Path: utzoo!attcan!uunet!seismo!sundc!pitstop!sun!decwrl!ucbvax!techunix.BITNET!dario
From: dario@techunix.BITNET (Dario Ringach)
Newsgroups: comp.ai
Subject: Valiant's Learning Model
Keywords: Computational Learning Theory
Message-ID: <6083@techunix.BITNET>
Date: 6 Nov 88 06:55:45 GMT
Sender: daemon@ucbvax.BERKELEY.EDU
Organization: Technion - Israel Inst. Tech., Haifa Israel
Lines: 13

Is it fair to assume a constant probabilistic distribution Px on space
X during the learning process?  I mean a *good* teacher would draw
points of X so as to minimize the error between the current hypothesis
and the concept to be learnt , so that the distribution Px could
change after presenting each sample (i.e.

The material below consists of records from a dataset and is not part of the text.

Calculated properties

We ran r2SCAN+U on NaY3FeOs3O14 (R-3m) and found that its bulk modulus B is 182 GPa.

When CdTi2S4 (Fd-3m, no. 227) is calculated with DFT (r2SCAN), the bulk modulus B is 83 GPa.

When NiPd11Tl4H3 (Pmmm) is calculated with DFT (r2SCAN), the bulk modulus B is 147 GPa.

We ran r2SCAN+rVV10 on luzonite (Cu3AsS4) and found that its bulk modulus B is 86 GPa.

We ran r2SCAN+U+rVV10 on MnPdF4 (R-3) and found that its bulk modulus B is 116 GPa.

We ran r2SCAN+rVV10 on Sr3As4O12Cl2 (R-3, no. 148) and found that its bulk modulus B is 94 GPa.

When TiMn4Co8Si3 (Pm-3m, no. 221) is calculated with DFT (r2SCAN), the bulk modulus B is 220 GPa.

When Sc3S4 (Cmmm) is calculated with DFT (r2SCAN), the bulk modulus B is 78 GPa.

When NiPd2CuAu4 (P4/mmm, no. 123) is calculated with DFT (PBEsol), the bulk modulus B is 186 GPa.

When cubic PbTiO3 (Pm-3m) is calculated with DFT (r2SCAN), the bulk modulus B is 193 GPa. Experiment gives PbTiO3 (P4mm) a bulk modulus of 81.56 GPa.

We ran DFT (r2SCAN) on Ti3W6Co (P4/mmm, no. 123) and found that its bulk modulus B is 229 GPa.

We ran r2SCAN+U on LiZnTiRuO6 (R3, no. 146) and found that its bulk modulus B is 173 GPa.

When MnFeF5 (P-1, no. 2) is calculated with r2SCAN+U, the bulk modulus B is 62 GPa.

We ran r2SCAN+U on LuCu2O4 (I41/a) and found that its bulk modulus B is 182 GPa.

We ran DFT (r2SCAN) on Mg5VO6 (P-3m1, no. 164) and found that its bulk modulus B is 170 GPa.

When Os5Ir2B7 (P-6m2, no. 187) is calculated with DFT (r2SCAN), the bulk modulus B is 361 GPa.

We ran DFT (r2SCAN) on Na2Li2AgCl5 (Immm, no. 71) and found that its bulk modulus B is 34 GPa.

When GeSb2Po2Te2 (R-3m, no. 166) is calculated with r2SCAN+rVV10, the bulk modulus B is 38 GPa.

We ran DFT (r2SCAN) on MnBe (Pm-3m, no. 221) and found that its bulk modulus B is 147 GPa.

We ran r2SCAN+U on Mg3CoFe8O16 (I-42d) and found that its bulk modulus B is 176 GPa.

We ran DFT (r2SCAN) on Co2Pd14S7 (Fmm2, no. 42) and found that its bulk modulus B is 135 GPa.

When KCoO2 (I-42d, no. 122) is calculated with r2SCAN+U, the bulk modulus B is 62 GPa.

When SrCuO2 (Cmcm) is calculated with DFT (r2SCAN), the bulk modulus B is 101 GPa.

We ran r2SCAN+rVV10 on Li5AsO (Pna21, no. 33) and found that its bulk modulus B is 39 GPa.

Px(n) is now a stochastic
process).  Are these two models equivalent in the sense that they can
learn the same classes of concepts?

Has anyone attempted to approach learning as a discrete time Markov
process on the hypothesis space H?  For instance at any time k let
h1=h(k) be the current hypothesis obviously there is defined for any
h2 in H a transition probability P(h(h+1)=h2|h(k)=h1) that depends
on the probability distribution Px and the learning algorithm A.